The new infrastructure will no doubt improve the quality of teaching, school principal Baltazar Zunguze said.
“There is no reason to doubt it, because, from the time we have better working conditions, we have to improve our performance in order to achieve our goals, in this case, to train the new man with quality.”
Students present at the ceremony were also jubilant.
“We are very happy because this will be the biggest and best school in the country, which we will be very proud of,” said student Tomás Fernando. “You see, since 2019, we have been studying in temporary conditions under trees and in tents, and the smallest change in temperature interrupts classes, contributed to our low pedagogical performance.”
Speaking on behalf of the Tzu Chi Foundation, Dino Foi said: “Our commitment is for this infrastructure to become a centre of excellence, where the community, parents, guardians, students and teachers come together to deliver a normal, but also humanitarian, education.”
The new Mafambisse Secondary School is designed to be resilient, capable of withstanding extreme events resulting from the harmful effects of climate change, as well as catering for an expanding school network.
”Currently, 117 classes in Sofala province are taught in the open. The opening of the Mafambisse General Secondary School will reduce this number by 116,” Minister of Education and Human Development Carmelita Namashulua said.
In turn, speaking on behalf of the head of state, Minister of Public Works, Housing and Water Resources Carlos Mesquita said that the school represented added value not only in Sofala, but for neighbouring provinces.

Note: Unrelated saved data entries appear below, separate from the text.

Machine-learning estimates, not calculations

Crystal	Method	Work of separation [J/m²]
Fm-3m Cu(111) on Pm-3m Sc3InN(110)	surrogate r2SCAN+rVV10	2.27
Cmcm NbB(001) on Fm-3m ScSb(100)	surrogate r2SCAN+rVV10	2.32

All values below are estimates from a machine-learned model of what the named method would give, not calculations or measurements. Some random noise has been added.

For Pd(111) deposited over a sheet density of 1.3e14 B atoms per cm² on ZrO2(110) (polar orthorhombic hafnia structure) (remark: not checked against measurements), we find the ML-estimated r2SCAN relaxed adhesion energy (work per area to split the interface, minimized over which surface keeps the impurity) to be 1.4 J/m2.
The ML-estimated r2SCAN+rVV10 relaxed work of separation (impurity left on the energetically preferred surface) for the Os(0001)/Pd2Si(11-21) (Fe2P structure) interface with 3.8 atoms of Cl per square nanometre (remark: this method has passed no lab check, and failed one on pairs that react) is about 1.70 J/m2.
Note on the RuAl(110)-on-MgAl2O4(001) (spinel structure) interface carrying 11.5 atoms/nm² of F (remark: not checked against measurements): relaxed work of separation (cost per unit area of detaching the film, with the impurity on the more favourable face) with ML-estimated r2SCAN is 0.3 J/m2.
The entry for an interface holding 7.4 atoms of N per square nanometre between Tl(0001) and TiC(001) (rock salt structure) (remark: not checked against measurements) records the ML-estimated r2SCAN relaxed adhesion energy (work per area to split the interface, minimized over which surface keeps the impurity) as 0.7 J/m2.
Entry for Mo(110) on Mo-ended SrMoO3(001) (cubic perovskite structure) with F at a dose of 6.4e14 cm^-2 between them (remark: not checked against measurements): ML-estimated r2SCAN impurity-modified work of separation = about 1.05 J/m2.
For Tl(0001) in contact with B-ended aluminium diboride-type TaB2(0001) across an interface containing an amount of C equivalent to 1.43 ML (remark: this method has passed no lab check, and failed one on pairs that react), the relaxed work of separation expected from ML-estimated r2SCAN+rVV10 is 0.6 J/m².
System: Rh(001) in contact with B-ended NbB2(0001) (aluminium diboride structure) across an interface containing 0.38 ML of F (remark: this method has passed no lab check, and failed one on pairs that react); functional: ML-estimated r2SCAN+rVV10; film-substrate work of separation (including relaxation, with the impurity remaining on the surface where it is more stable): 2.1 J/m2.
For reference, the ML-estimated r2SCAN+rVV10 impurity-modified work of separation for V-ended 211 MAX-type V2AlC(0001) covered first with F at a coverage of 0.57 ML and then with Bi(0001) (remark: this method has passed no lab check, and failed one on pairs that react) is about 1.3 J/m2.
If you need the work of separation (relaxed separated slabs minus the joined interface, per unit area, with the impurity on its preferred side) for the Co(0001)/α-cristobalite-type SiO2(101) boundary decorated with 4.9 atoms/nm² of Al (remark: not checked against measurements), ML-estimated r2SCAN gives 0.4 J/m2.
For the interface between Sb(0001) and rock salt-type NaCl(001) containing an amount of Cl equivalent to 2.00 ML (remark: this method failed a lab check: a work of adhesion's change between two substrates), the ML-estimated r2SCAN+rVV10 impurity-modified work of separation is 0.4 J/m².

Surrogate-model predictions

LaRu$_2$(111) [Fd-3m] covered by TaRu(101) [P4/mmm] was studied in ML-estimated r²SCAN+rVV10, where its ideal work of separation (W$_{sep}$) equals 3.27 J m⁻².
Within ML-estimated r²SCAN+rVV10, ZrGe(001) [Pnma] covered by Nb$_5$Te$_4$(110) [I4/m] is found to have an ideal work of separation (W$_{sep}$) of 1.16 J m⁻².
Estimated by a model fitted to DFT

ML-predicted r2SCAN+rVV10 gives YbHg(100) with a Mg(0001) overlayer an interface separation energy of 1.7 J/m².
ML-predicted r2SCAN+rVV10 gives Pm-3m HfIr3(110) on P4/mmm FePd(001) an interface separation energy of 6 J/m².
ML-predicted r2SCAN+rVV10 gives LaMg3(111) with a V3Ge(110) overlayer an interface separation energy of 2.8 J/m².
ML-predicted r2SCAN+rVV10 predicts that HgIn(01-12) with a ZrGe2(001) overlayer has an interface separation energy of 1.3 J/m².
ML-predicted r2SCAN+rVV10 gives the Li2O(111) (antifluorite type)/Li(110) interface (remark: this method failed a lab check: a work of adhesion's change between two substrates) a work of interfacial separation per unit area of 0.4 J/m².
ML-predicted r2SCAN+rVV10 predicts that AgBr(110) with a ScGe2(021) overlayer (remark: this method failed a lab check: work of separation) has an interface separation energy of 1 J/m².
ML-predicted r2SCAN+rVV10 gives ZnAl2O4(110) with a LaH2(110) overlayer (remark: this method failed a lab check: work of separation) an interface separation energy of 1.5 J/m².
ML-predicted r2SCAN+rVV10 gives NbSe2(0001) with a NbIr(110) overlayer an interface separation energy of 2.3 J/m².
ML-predicted r2SCAN+rVV10 predicts that MgV2O6(001) with a GeS(100) overlayer has an interface separation energy of 0.3 J/m².
ML-predicted r2SCAN+rVV10 predicts that RuP2(010) with a Cu3Al(021) overlayer (remark: this method failed a lab check: work of separation) has an interface separation energy of 2.4 J/m².
ML-predicted r2SCAN+rVV10 gives BeTe(110) with a Ti3InN(100) overlayer (remark: this method failed a lab check: work of separation) an interface separation energy of 1.4 J/m².
ML-predicted r2SCAN+rVV10 gives CoSi2(110) with a MnIr(110) overlayer an interface separation energy of 4.5 J/m².
ML-predicted r2SCAN+rVV10 predicts that tetragonal HfO2(101) with a BiPO4(10-10) overlayer has an interface separation energy of 1.3 J/m².
ML-predicted r2SCAN+rVV10 gives cubic GeTe(100) with a CoCr2O4(100) overlayer an interface separation energy of 1.3 J/m².
ML-predicted r2SCAN+rVV10 predicts that LaPb3(100) with a Nb5Ge3(110) overlayer has an interface separation energy of 2.2 J/m².
ML-predicted r2SCAN+rVV10 gives Mg(10-11) with an AuSn4(001) overlayer an interface separation energy of 1.3 J/m².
These calculated values have been blurred a little, so none is exact.

Here the shift of the electron barrier for As for Si in plane 4 (site 1, with 4 Si as neighbours) at a contact of amorphous Ti0.50Si0.50 on Si, wide sample 5 is given by approximate r²SCAN (VASP, relaxed) as about -0.44 eV.
Entry for a pair made of a Hf atom occupying an In lattice site and a Si atom occupying an In lattice site in cubic In2O3: approximate HSE06 hybrid DFT binding energy (positive if they attract) (Hf_In(+1) + Si_In(+1) → Hf_In–Si_In(+2)) = about 0.0 eV.
The value we adopt for the approximate r2SCAN meta-GGA segregation energy (from the interior of Ge) of B in place of Ge or Si at the interface of Ge on Si(001) (0.84×10¹⁴ per cm²) is 0.1 eV.
The binding energy (positive if they attract) (C_O(0) + v_O(+2) → C_O–v_O(+2)) that approximate PBE0 assigns to a pair made of a C atom occupying an O lattice site and a vacant O site in sapphire (Al2O3) is about 1.07 eV.
The short answer is that the approximate HSE06 hybrid DFT binding energy (positive if they attract) (between neutral defects) for N on C's site next to Sc on Si's site in 4H-SiC (P63mc) is 4.25 eV.
What does approximate r²SCAN+rVV10 with HSE06 band edges give for the conduction offset (film less substrate) of the tetragonal HfO2 (101)/hexagonal WS2 (0001) interface? 2.4 eV.
For the transition level below conduction band (0/-1) of a N atom occupying a Se lattice site in 2H-Se2W, approximate HSE06 hybrid DFT yields 1.50 eV.
Turning to Si_Ge at the GaAs/Ge(110) heterointerface (1.46×10¹⁴ per cm²), the approximate HSE06 hybrid DFT segregation energy (from the interior of Ge) amounts to about 0.00 eV.
For a system consisting of a pair made of a Ca atom occupying an Al lattice site and a Cl atom occupying an O lattice site in corundum (Al2O3), the approximate HSE06 hybrid DFT binding energy (positive if they attract) (Ca_Al(+1) + Cl_O(+1) → Ca_Al–Cl_O(+2)) is about 0.53 eV.

Surrogate-model predictions

## Y2O3 [Ia-3], F migration by the interstitial mechanism, bixbyite, charge +1
estimated r2SCAN results
migration barrier: 1.96 eV

## β-Si3N4 [P63/m], interstitial Be next to interstitial K
estimated HSE06 results
Eb for Be_{i}⁺² + K_{i}⁺¹ -> (Be_{i}–K_{i})⁺³ (> 0 is attractive): -0.96 eV

## CuAu-I ordered InGaAs2, silicon–antimony defect pair (Si_{Ga}–Sb_{Ga}), an ordered alloy
surrogate HSE06 results
remark: shallow levels aren't counted
(+3/+1) transition level above the valence band: 0.57 eV

## 4H-carborundum, fluorine–tin defect pair (F_{i}–Sn_{C})
estimated HSE06 results
Eb for Sn_{C}⁺¹ + F_{i}⁺¹ -> (Sn_{C}–F_{i})⁺² (> 0 is attractive): 0.86 eV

Estimated by a model fitted to DFT

crystal & method & remark & W_sep [J/m2] \\
\hline
body-centered cubic K(100)/orthorhombic Sr3Sn2O7(100) interface & ML-estimated r2SCAN+rVV10 & this method failed a lab check: work of separation & 0.3 \\
α-V3S(110)/monoclinic HgCdO2(100) interface & ML-estimated r2SCAN+rVV10 & this method failed a lab check: work of separation & 2.87 \\
tetragonal NbPd3(001)/tetragonal BaZrN2(001) interface & ML-estimated r2SCAN+rVV10 & this method failed a lab check: work of separation & 1.52 \\
Pmmn CuTe(001) on P63/mmc Sr(10-11) & ML-estimated r2SCAN+rVV10 & - & 1.61 \\
hexagonal Mg(0001)/tetragonal Li2CN2(101) interface & ML-estimated r2SCAN+rVV10 & this method failed a lab check: work of separation & 0.25 \\
tetragonal Nb5Si3(100)/tetragonal Nb3Si(100) interface & ML-estimated r2SCAN+rVV10 & - & 5 \\
anti-ThCr2Si2-type Gd2BiO2(103)/hexagonal Mg(10-10) interface & ML-estimated r2SCAN+rVV10 & - & 1.14 \\
orthorhombic LaFeO3(100)/hexagonal Si3N4(10-10) interface & ML-estimated r2SCAN+rVV10 & - & 2.83 \\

Surrogate-model predictions

At the surrogate r2SCAN+rVV10 level, PdHg (110) deposited on SnS2 (0001) (remark: this method failed a lab check: work of separation) shows an interface separation energy of 0.56 J/m2.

Wherever a method is named below, the value is a machine-learned estimate of what it would give, not a calculation or measurement. Some random noise has been added.

Within the ML-predicted DFT-r2SCAN approximation, the relaxed work of separation (impurity left on the energetically preferred surface) for Al(111) on HfC(110) with 5.5 P atoms per square nanometre between them (remark: not checked against measurements) takes the value 1.7 J m-2.
With the ML-predicted DFT-HSE06 functional, the attachment energy (one extra neutral interstitial joining a neutral cluster, positive if bound) for one vanadium atom in an interstitial position trapped by a vacant site bordered by two Be in substitutional positions in diamond-cubic Ge (Fd-3m) works out to about 2.6 eV.
Property: relaxed film-substrate work of separation; system: an overlayer of Li(110) on TaN-terminated Ta₂N(-12-11) with H at a dose of 1.4e15 cm^-2 at the buried interface (remark: this method has passed no lab check, and failed one on pairs that react); ML-predicted r2SCAN+rVV10 value: 2.2 J m-2.
Our ML-predicted DFT-r2SCAN estimate of the dopant segregation energy for the Bi_Si substitutional defect located at the Si(111)/Ga (α-gallium) boundary (remark: an idealized interface) is -1.9 eV.
We report the ML-predicted DFT-HSE06 pairing energy (neutral defects, energy released on pairing) for P on Ge's site next to Se on Ge's site in zinc-blende SiGe (F-43m, an ordered alloy) as about 0.52 eV.
The ML-predicted DFT-HSE06 functional places the pair binding energy (energy of the isolated neutral defects minus that of the neutral pair) for a pair of adjacent defects in 1L-MoSe₂ comprising C at a site normally held by Mo and an extra Ag atom on the monolayer at 1.82 eV.
Machine-learning estimates, not calculations

Substitutional Te on the O site immediately neighbouring La at a site normally held by Hf in monoclinic HfO2 was studied in ML-predicted HSE06, where its binding energy for La_Hf(+1) + Te_O(+6) → La_Hf–Te_O(+7) equals 1.55 eV.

“This school will be an emblematic symbol of secondary education in the country due to its infrastructural dimension,” Mesquita said.
Minister Mesquita urged the Post-Cyclone Reconstruction Office, the financier of the project [Tzu Chi Foundation] and the provincial government to work together “in order to ensure that the work that starts here today has the necessary resilience to extreme weather events, and that it is completed within the expected 15-month time frame. For this to happen, we recommend strengthening coordination and supervision”.